The reason those conversions are dropping, he noted, is because merchants are suddenly declining a lot more of those transactions — because they feel they have to do so. Given the choice between letting a bad transaction through and accidentally blocking a good one, merchants will often opt for the latter, because fraud can end up costing them staggering amounts at best, and at worst can cause their merchant accounts to be shut down if they log too many chargebacks.

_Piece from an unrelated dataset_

Relaxed structures: amorphous PrYO3 on GaN

The learned potential PET-MAD made the insulator by melting and quenching. DFT then relaxed each cell, the stacks only partly.

A periodic stack with two interfaces, and hydrogen caps where the channel is cut (Ga120H18N120O69Pr20Y20), relaxed in r2SCAN:
367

As the chargeback scourge has arisen, there’s been an increase in technological tools to combat it. Mastercard’s Ethoca offering, for example, was designed to clear up consumers’ confusion about items on their statements, such as unclear merchants’ names. In an interview with PYMNTS, Melissa Jankowski, head of debit and ATM services at FIS, noted that Ethoca fosters communication between merchants, issuers, acquirers and financial institutions (FIs) before and during the dispute process. That communication “allows us to take a look and to educate each other when we [have] transactions [that] look fishy based on consumer behavior,” she said. “And when we get to a point where there is potentially a chargeback or a dispute, we can communicate with one another before that chargeback is actually processed.”

Other technologies to prevent chargebacks include behavioral biometrics and additional layers of authentication. Verified by Visa, for example, can help boost fraud prevention efforts by determining, from an issuer’s perspective, whether cardholders’ activity is consistent with valid use. Leveraging advanced technologies like 3-D Secure and tokenization add more levels of protection amid the eCommerce boom.

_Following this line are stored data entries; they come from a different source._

Relaxed point defects in CdHg2MgTe4 (I-42m)

Each is one defect in a periodic cell, named by the atoms that it adds and removes. Nearby atoms may have rearranged, and its site needn't be the most stable one. Unless it was free, the lattice is the bulk crystal's, which may come from another functional.

One Te vacancy (Cd6Hg12Mg6Te23, charge +2), relaxed in r2SCAN+rVV10:
47
Lattice="3.2568 -9.7704 -6.4762 3.2568 9.7704 -6.4762 9.7704 -3.2568 6.4762" pbc="T T T"
Hg 6.531 -3.367 -9.697
Te 4.904 -1.599 -8.181
Te 8.114 -4.957 -8.049
Te 11.379 -1.635 -8.027
Te 4.901 4.887 -8.039
Mg 6.475 -6.557 -6.489
Cd 9.73 -3.327 -6.48
Cd 3.294 -3.229 -6.538
Mg 6.138 -0.384 -6.102
Te 8.168 -8.065 -4.886
Te 11.411 -4.911 -4.889
Te 4.969 -4.846 -4.902
Te 14.579 -1.683 -4.938
Te 4.903 1.672 -4.863
Te 4.836 8.05 -4.937
Te 8.188 -1.626 -4.848
Te 11.464 1.553 -4.848
Te 8.064 4.923 -4.847
Hg 6.887 -10.169 -3.677
Hg 2.856 -6.125 -3.693
Hg 3.211 0.022 -3.281
Hg 9.872 -6.547 -3.191
Hg 6.491 -3.172 -3.169
Hg 12.912 -3.224 -3.225
Hg 9.741 0.057 -3.183
Hg 6.55 3.223 -3.162
Hg 9.77 6.524 -3.211
Te 8.203 -4.84 -1.652
Te 11.435 -8.193 -1.585
Te 4.85 -1.572 -1.591
Te 11.347 -1.628 -1.584
Te 1.634 1.664 -1.634
Te 11.386 4.877 -1.604
Te 8.197 1.675 -1.537
Mg 9.776 -9.767 -0.057
Mg 3.288 -3.246 -0.057
Mg 9.783 -3.258 0.009
Cd 6.542 0.016 0
Cd 12.989 -0.022 -0.013
Mg 9.814 3.293 0.028
Cd 6.915 -6.12 0.411
Te 11.395 -4.896 1.569
Te 8.134 -1.673 1.582
Te 11.384 1.636 1.578
Hg 9.753 -0.016 3.169
Hg 9.793 -6.484 3.269
Cd 9.802 -3.234 6.408

One Te vacancy (Cd6Hg12Mg6Te23, charge -2), relaxed in r2SCAN+rVV10:
47
Lattice="3.2568 -9.7704 -6.4762 3.2568 9.7704 -6.4762 9.7704 -3.2568 6.4762" pbc="T T T"
Hg 6.625 -3.156 -9.95
Hg 6.563 1.895 -8.573
Te 11.295 -1.487 -8.267
Te 5.101 4.79 -8.158
Te 8.095 -4.897 -8.146
Te 4.833 -1.748 -8.145
Cd 9.812 -3.209 -6.64
Mg 6.347 -0.001 -6.614
Mg 13.023 -0.174 -6.53
Mg 6.388 6.571 -6.477
Mg 6.514 -6.459 -6.444
Cd 3.315 -3.444 -6.431
Cd 3.285 9.683 -6.428
Te 8.111 -1.514 -5.056
Te 11.391 -4.879 -4.97
Te 8.134 4.841 -5.022
Te 14.803 -1.523 -4.874
Te 4.831 1.608 -4.925
Te 11.495 1.588 -4.906
Te 7.956 -8.226 -4.848
Te 5.108 8.339 -4.757
Te 4.76 -5.15 -4.732
Hg 6.391 -3.249 -3.546
Hg 9.674 -6.553 -3.419
Hg 13.146 -3.238 -3.423
Hg 9.774 0.006 -3.282
Hg 6.501 3.246 -3.303
Hg 9.691 6.528 -3.262
Hg 3.219 -0.011 -3.209
Hg 13.164 3.166 -3.179
Hg 6.459 -8.437 -2.004
Te 8.229 -4.694 -1.757
Te 11.451 -1.641 -1.679
Te 11.406 4.861 -1.667
Te 11.285 -8.153 -1.62
Te 4.88 -1.681 -1.635
Te 8.137 1.634 -1.619
Te 1.623 1.666 -1.592
Cd 6.743 -6.41 -0.083
Cd 13.048 0.12 -0.099
Mg 9.772 3.28 -0.063
Mg 9.846 -3.22 -0.046
Cd 6.424 0.037 0.008
Te 11.412 -4.902 1.538
Te 8.152 -1.653 1.526
Te 11.346 1.653 1.56
Hg 9.709 0.002 3.25

One interstitial Te atom (Cd6Hg12Mg6Te25, charge -2), relaxed in r2SCAN+rVV10:
49
Lattice="3.2568 -9.7704 -6.4762 3.2568 9.7704 -6.4762 9.7704 -3.2568 6.4762" pbc="T T T"
Cd 6.552 -0.045 -12.861
Hg 7.02 -3.075 -9.536
Te 4.985 -1.617 -8.091
Te 4.986 5.024 -8.093
Te 8.257 -5.017 -7.953
Te 8.199 1.675 -8.001
Te 11.442 -1.593 -7.864
Mg 6.546 -0.001 -6.496
Mg 6.483 -6.424 -6.396
Cd 9.854 -3.392 -6.343
Te 4.512 1.333 -5.179
Te 8.188 -7.995 -4.861
Te 11.651 -5.037 -4.943
Te 4.823 -4.782 -4.904
Te 8.154 -1.636 -4.929
Te 14.711 -1.566 -4.871
Te 11.362 1.656 -4.908
Te 5.191 8.311 -4.861
Te 7.923 4.862 -4.715
Hg 5.979 3.198 -3.841
Hg 13.094 -3.264 -3.259
Hg 3.025 -0.217 -3.319
Hg 12.973 3.274 -3.256
Hg 3.326 -6.474 -3.188
Hg 9.894 -6.399 -3.227
Hg 6.566 -3.271 -3.231
Hg 9.636 0.099 -3.177
Hg 6.745 -9.645 -3.117
Hg 9.959 6.454 -2.788
Te 7.912 1.915 -1.995
Te 11.397 -1.62 -1.754
Te 4.844 -1.558 -1.742
Te 11.448 -8.134 -1.571
Te 8.257 -4.811 -1.602
Te 1.721 1.594 -1.499
Te 11.421 4.655 -1.319
Cd 12.956 0.149 -0.12
Cd 6.489 0.193 -0.12
Cd 12.927 -6.32 0.005
Mg 3.438 -3.19 0.016
Mg 9.833 -9.673 0.072
Cd 6.478 -6.286 0.085
Mg 9.504 -2.762 0.056
Mg 9.772 2.739 0.063
Te 9.213 0.061 0.766
Te 6.938 -2.559 1.116
Te 11.032 -4.733 1.431
Te 11.907 1.93 1.788
Hg 10.07 0.064 3.356

One interstitial Hg atom (Cd6Hg13Mg6Te24, charge +2), relaxed in r2SCAN+rVV10:
49
Lattice="3.2568 -9.7704 -6.4762 3.2568 9.7704 -6.4762 9.7704 -3.2568 6.4762" pbc="T T T"
Hg 6.731 -3.038 -9.48
Te 11.377 -1.528 -8.092
Te 8.139 1.604 -8.082
Te 4.907 4.928 -8.062
Te 8.16 -4.924 -8.013
Te 4.867 -1.594 -8.002
Mg 6.496 -6.529 -6.46
Cd 9.808 -3.198 -6.482
Mg 6.547 0.029 -6.48
Cd 3.319 3.249 -6.493
Te 8.14 -8.101 -4.891
Te 4.901 -4.914 -4.891
Te 11.362 -4.939 -4.911
Te 8.083 -1.647 -4.9
Te 14.669 -1.535 -4.865
Te 4.861 1.537 -4.883
Te 11.457 1.628 -4.887
Te 8.183 4.9 -4.942
Te 4.886 8.134 -4.936
Hg 13.243 -3.474 -3.507
Hg 6.294 3.462 -3.509
Hg 9.76 -0.004 -3.411
Hg 6.469 -9.725 -3.332
Hg 3.299 -6.464 -3.18
Hg 9.712 -6.493 -3.203
Hg 6.487 -3.29 -3.247
Hg 3.239 -0.068 -3.192
Hg 9.557 6.304 -2.957
Te 11.431 -1.708 -1.676
Te 8.118 1.707 -1.67
Te 11.348 -8.134 -1.595
Te 8.149 -4.836 -1.586
Te 4.883 -1.669 -1.594
Te 1.672 1.623 -1.585
Te 11.442 4.834 -1.565
Cd 12.994 -12.967 0.008
Mg 9.776 -9.767 -0.004
Cd 6.565 -6.562 -0.048
Cd 12.998 -6.554 0.027
Mg 3.269 -3.251 -0.004
Mg 9.769 -3.274 0.011
Cd 6.458 0.002 -0.009
Hg 9.772 -0.012 0.012
Mg 9.785 3.269 0.01
Te 11.394 -4.857 1.581
Te 8.087 -1.713 1.677
Te 11.457 1.706 1.681
Hg 9.82 -6.505 3.205
Hg 9.763 0 3.384

One interstitial Hg atom (Cd6Hg13Mg6Te24, charge +1, atomic moments summing to 0.6 μB), relaxed in r2SCAN+rVV10:
49
Lattice="3.2568 -9.7704 -6.4762 3.2568 9.7704 -6.4762 9.7704 -3.2568 6.4762" pbc="T T T"
Hg 6.675 -3.101 -9.522
Te 11.368 -1.549 -8.05
Te 8.141 1.613 -8.073
Te 4.901 4.925 -8.066
Te 8.163 -4.918 -8.013
Te 4.884 -1.582 -8.015
Mg 6.505 -6.522 -6.466
Cd 9.801 -3.234 -6.451
Mg 6.535 0.032 -6.472
Te 8.15 -8.101 -4.889
Te 11.413 -4.966 -4.925
Te 4.897 -4.91 -4.891
Te 8.086 -1.639 -4.892
Te 14.686 -1.563 -4.9
Te 4.839 1.573 -4.917
Te 11.447 1.627 -4.889
Te 8.153 4.907 -4.933
Te 4.909 8.139 -4.906
Hg 13.181 -3.401 -3.439
Hg 9.757 0.002 -3.356
Hg 6.349 3.389 -3.439
Hg 6.496 -9.729 -3.304
Hg 3.28 -6.483 -3.195
Hg 9.743 -6.476 -3.217
Hg 6.49 -3.285 -3.239
Hg 3.247 -0.045 -3.223
Hg 9.61 6.364 -3.017
Te 11.471 -1.749 -1.735
Te 8.06 1.743 -1.726
Te 11.358 -8.139 -1.593
Te 8.168 -4.829 -1.579
Te 4.877 -1.652 -1.595
Te 1.671 1.628 -1.592
Te 11.408 4.808 -1.547
Cd 13.019 -13.008 -0.012
Mg 9.779 -9.768 0
Cd 6.552 -6.53 -0.029
Cd 13.007 -6.529 0.013
Mg 3.265 -3.245 -0.004
Mg 9.769 -3.217 0.01
Cd 6.498 0.002 -0.008
Hg 9.762 -0.015 0.001
Cd 13.029 0.001 -0.04
Mg 9.79 3.184 0.009
Te 11.375 -4.849 1.573
Te 8.038 -1.754 1.728
Te 11.508 1.729 1.731
Hg 9.799 -6.494 3.215
Hg 9.764 -0.001 3.325

One interstitial Cd atom (Cd7Hg12Mg6Te24, charge +2), relaxed in r2SCAN+rVV10:
49
Lattice="3.2568 -9.7704 -6.4762 3.2568 9.7704 -6.4762 9.7704 -3.2568 6.4762" pbc="T T T"
Hg 6.729 -3.037 -9.484
Te 11.376 -1.526 -8.09
Te 8.133 1.599 -8.08
Te 4.91 4.921 -8.057
Te 8.16 -4.92 -8.011
Te 4.867 -1.596 -8.002
Mg 6.498 -6.53 -6.461
Cd 9.802 -3.191 -6.479
Mg 6.544 0.025 -6.474
Cd 3.324 3.247 -6.487
Te 8.137 -8.108 -4.893
Te 4.906 -4.915 -4.89
Te 11.357 -4.923 -4.899
Te 8.087 -1.638 -4.887
Te 14.673 -1.536 -4.867
Te 4.865 1.541 -4.877
Te 11.448 1.613 -4.878
Te 8.187 4.901 -4.944
Te 4.885 8.132 -4.939
Hg 13.247 -3.466 -3.501
Hg 6.294 3.474 -3.509
Hg 9.759 -0.008 -3.368
Hg 6.464 -9.729 -3.328
Hg 3.302 -6.465 -3.182
Hg 9.715 -6.508 -3.205
Hg 6.486 -3.284 -3.244
Hg 3.232 -0.055 -3.193
Hg 9.558 6.317 -2.967
Te 11.355 -8.145 -1.599
Te 8.141 -4.854 -1.592
Te 4.876 -1.664 -1.598
Te 11.421 -1.71 -1.643
Te 1.667 1.638 -1.594
Te 8.126 1.714 -1.646
Te 11.45 4.851 -1.578
Cd 13.003 -12.96 0.004
Mg 9.776 -9.768 -0.003
Cd 6.562 -6.575 -0.041
Cd 13.001 -6.565 0.023
Mg 3.272 -3.252 -0.005
Mg 9.773 -3.319 0.01
Cd 6.455 0.001 -0.014
Cd 9.772 -0.002 0.001
Mg 9.785 3.316 0.007
Te 11.401 -4.876 1.591
Te 8.106 -1.712 1.641
Te 11.441 1.707 1.651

And then there are firms like Fast, which is working to take the fear of chargebacks off the table entirely with its new zero-fraud guarantee: Every merchant using Fast Checkout is 100 percent guarded against fraudulent chargebacks. The company says it will offer the service at no cost, as opposed to the 0.4 percent chargeback fee that other companies use.

According to the company’s blog, Fast’s product “is built into the platform to maximize purchase acceptance while also mitigating ongoing risk exposure. It even protects expedited orders, same-day shipping and in-store pickup, so protecting revenue does not interfere with delivery speed.”

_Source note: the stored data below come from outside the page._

Te 12.389 5.108 11.848
Te 15.938 5.105 11.81
Te -0.009 8.136 11.816
Te 3.51 8.134 11.849
Te -3.531 8.16 11.827
Te 14.161 8.177 11.849
Te -5.304 11.245 11.84
Te -1.765 11.228 11.837
Te 1.768 11.225 11.842
Te -7.076 14.331 11.829
Te -3.531 14.305 11.836
Te 0.008 14.303 11.835
Te 3.553 14.316 11.844
Te 7.1 14.351 11.849
Te 10.634 14.357 11.831
Te -8.814 17.447 11.834
Te -5.315 17.375 11.792
Te -1.764 17.366 11.837
Te 1.785 17.375 11.837
Te 5.342 17.4 11.814
Te 8.836 5.099 11.859
Te 7.062 8.162 11.858
Te 10.614 8.178 11.859
Te 5.308 11.241 11.853
Te 8.852 11.26 11.859
Te 12.392 11.256 11.858

A slab (AgMo36Te71, charge -1), relaxed in HSE06:
108
Lattice="21.0747 0 0 -10.5374 18.2512 0 0 0 20" pbc="T T F"
Te -0.028 2.044 8.125
Te 3.545 2.011 8.13
Te 17.516 2.038 8.149
Te -1.788 5.106 8.148
Te -8.75 17.218 8.131
Te 7.029 2.029 8.228
Te 10.532 2.029 8.24
Te 14.032 2.033 8.222
Te 1.742 5.004 8.23
Te 5.254 5.058 8.241
Te 8.771 5.073 8.244
Te 12.277 5.076 8.241
Te 15.785 5.082 8.217
Te -3.525 8.124 8.223
Te -0.001 8.108 8.215
Te 3.507 8.094 8.236
Te 14.036 8.123 8.241
Te 1.764 11.145 8.24
Te -5.272 11.157 8.24
Te -1.752 11.152 8.227
Te 12.286 11.16 8.244
Te -7.023 14.191 8.227
Te -3.497 14.184 8.22
Te 0.012 14.189 8.234
Te 3.523 14.193 8.24
Te 7.037 14.209 8.236
Te 10.54 14.213 8.241
Te -5.237 17.219 8.207
Te -1.738 17.23 8.22
Te 1.76 17.234 8.228
Te 5.272 17.24 8.216
Te 8.831 17.281 8.229
Te 7.015 8.107 8.261
Te 10.525 8.119 8.258
Te 5.274 11.15 8.257
Te 8.78 11.164 8.26
Mo 0.182 0.07 9.915
Mo 1.787 2.847 9.915
Mo 19.259 3.078 9.879
Mo 3.511 0.002 9.952
Mo 14.051 0.002 10.008
Mo 17.553 0.053 9.977
Mo 5.235 3.005 10.003
Mo 8.773 3.044 10.025
Mo 12.289 3.044 10.022
Mo 15.802 3.043 9.989
Mo -3.515 6.087 9.989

“After many years in the payments and risk space, I spend an inordinate amount of time thinking about how to improve the buying and selling experience, while reducing fraud,” the blog says. “So I want to share some of my thinking behind this big decision by Fast to include Zero Fraud in our core offering. We never want the risk of fraud (or the burden of chargebacks) to hinder Fast merchants from selling their products.”

As for merchants themselves, recent PYMNTS data indicates that among other things, faster settlement processes have the potential to draw down the fraud risks associated with eCommerce, including chargebacks. The leading benefits cited by small businesses that have used rapid settlement solutions over the previous 12 months are convenience (42.8 percent), speed (42.5 percent) and ease of use (39.5 percent).

However, the benefits go even deeper within the small business sector. Such businesses are unlikely to have dedicated IT teams, which means they likely place a premium on speed and functionality when adopting new payment solutions. At least one-quarter of firms that have used such services believe they helped to better manage cash flows (32.4 percent), improved operational efficiencies (27.4 percent) and reduced fraud risks (23.7 percent). Taken together, these benefits have the potential to boost businesses’ bottom lines.

And it’s a problem that needs solving, arguably yesterday. Because the digital shift has happened, and merchants are never going to be able to return to a world where they could avoid this problem by being mostly physical and eschewing digital transactions. According to recent PYMNTS data, 64 percent of millennial consumers have paid via digital wallets in the last three months, 60 percent of consumers said they prefer merchants that offer digital payment options and 19 percent of consumers named card on file as their preferred payment method.

The digital payments wave will continue growing, which means the fraudsters will keep on coming — and merchants will need ever-better ways to shut down mounting chargebacks.